MARK DREYFUS MP

Member for Isaacs

Liberals' carbon confusion

01 November 2011

I've given up expecting the opposition to tell the truth about the government's clean energy future plan. But they could at least tell the truth about their own past positions.

The Dreyfus Files - The Age.

I've given up expecting the opposition to tell the truth about the government's clean energy future plan. But they could at least tell the truth about their own past positions.

I include as part of the Opposition's misinformation campaign a recent intervention in the carbon price debate by former prime minister John Howard, who has attempted in recent weeks to reinvent the Liberal Party's history of support for an emissions trading scheme.

Asked by Barrie Cassidy on the ABC's Insiders program on July 17, "you went to the 2007 election supporting an ETS. What's so wrong with it now?" Mr Howard said: "Well, the rest of the world is not doing it. Whereas the whole basis of what we put forward was that the rest of the world was inexorably moving towards a carbon tax and yet that's not happening".

This answer is wrong for at least two reasons. First, the rest of the world is acting. Secondly, in his desperation to back the opposition's misinformation campaign, Mr Howard has forgotten his clear statements in 2007.

This is what he said on announcing the Liberal ETS plan in 2007:

"Australia will continue to lead internationally on climate change, globally and in the Asia-Pacific region," he told a Liberal Party federal council meeting two days after announcing his ETS blueprint.

"This will be a world-class emissions trading system more comprehensive, more rigorously grounded in economics, and with better governance than anything in Europe."

In an address to the Melbourne Press Club a month later, Mr Howard said: "In the years to come it will provide a model for other nations to follow.

"Being among the first movers on carbon trading in this region will bring new opportunities and we intend to grasp them."

And what about Mr Howard's response at a news conference in the run up to the 2007 election:

Journalist: ''Haven't you locked Australia into an emissions trading scheme in the next term?''

Howard: ''Yes, I have.''

Journalist: ''Regardless of what our trading competitors do?''

Howard: ''Yes, but that is precisely the sort of contribution we should make.''

Mr Howard is not alone in this orchestrated Liberal Party attempt to rewrite history.

The whole Liberal front bench with the notable exception of Malcolm Turnbull, wishes to forget that the Liberal Party went to the 2007 federal election firmly committed to the introduction of an ETS and pricing carbon, and remained committed to that policy until the end of November 2009. The worst memory seems to be that of Opposition Leader Tony Abbott who said last week that he had ''never been in favour of a carbon tax or an emissions trading scheme''. In 2009 Mr Abbott said that Liberals were ''taking this issue seriously and we would like to see an ETS''.

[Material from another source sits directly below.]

Estimates, from a fitted model

The ML-estimated temperature of fusion of tetragonal MnAlGaSe4 (I-42m) is on the order of 933 K. The ML-estimated elastic constant C11 of La2Mg3Al6Te13Se2 is on the order of 53 GPa. The ML-estimated enthalpy of formation of HfBi is on the order of -0.43 eV/atom. The ML-estimated enthalpy of formation of AgPb4 is on the order of 0.08 eV/atom. The ML-estimated volume per atom of Ba5Br2O4 is on the order of 25 Å³. The ML-estimated volume per atom of Mn4P8Mo7 is on the order of 13.5 Å³. The ML-estimated volume per atom of Rb3K(TeO4)2 is on the order of 18.5 Å³. The ML-estimated highest optical phonon frequency of Be0.61Zn0.39Se is on the order of 550 wavenumbers. The ML-estimated band gap of In4GeS7 is on the order of 2.05 eV. The ML-estimated Debye temperature θ_D of CuC is on the order of 490 kelvins. The ML-estimated polycrystalline shear modulus of Ni0.96Zn0.04F2 is on the order of 48.2 GPa. The ML-estimated Debye temperature θ_D of tetragonal YPd4O4 (space group P4_2/nmc) is on the order of 438 kelvins. The ML-estimated lattice thermal conductivity of GaSb2Se is on the order of 2.03 W/(m K). The ML-estimated nanoindentation hardness of cubic Bi1.37Sb0.275P0.275Pt (Pa-3) is on the order of 6.3 GPa. The ML-estimated band gap of Rb2Be4Fe4O11 is on the order of 2.32 eV. The ML-estimated volume per atom of NaPb2BiO6 is on the order of 14.7 Å³.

The Australian media is now holding the opposition to account for this attempt to rewrite history. Laurie Oakes, Barrie Cassidy, and even The Daily Telegraph in its editorial on August 3 have blown the whistle, and rightly so. The debate on pricing carbon in Australia has been made much more difficult than it needs to be by the campaign of misrepresentation and deliberate confusion the opposition has engaged in. It should be beneath a former prime minister to join such a campaign.

With respect to the claim that the rest of the world is not acting - another favourite line of Mr Abbott's and those behind the anti-carbon tax ads - this too is debunked by the facts.

Eighty-nine countries, representing 80 per cent of global emissions, have already pledged to take action on climate change. In fact 32 countries already have emissions trading schemes in place, and many others have them in the works.

And it's not just far away countries such as the UK that we would be joining - even though Mr Abbott is quick to suggest the government is engaging in ''cultural cringe to the old country''. The fact is that Australia's top five trading partners - China, Japan, the US, the Republic of Korea and India - and another six of our top 20 trading partners (New Zealand, Britain, Germany, Italy, France and the Netherlands) have implemented or are piloting carbon trading or taxation schemes at national, state or city level.

The rest of the world is acting. And to quote the Conservative British Prime Minister, David Cameron, who congratulated Australia a couple of weeks ago on our government's policy, (it) ''will add momentum to those, both in the developed and developing world, who are serious in dealing with this urgent threat''.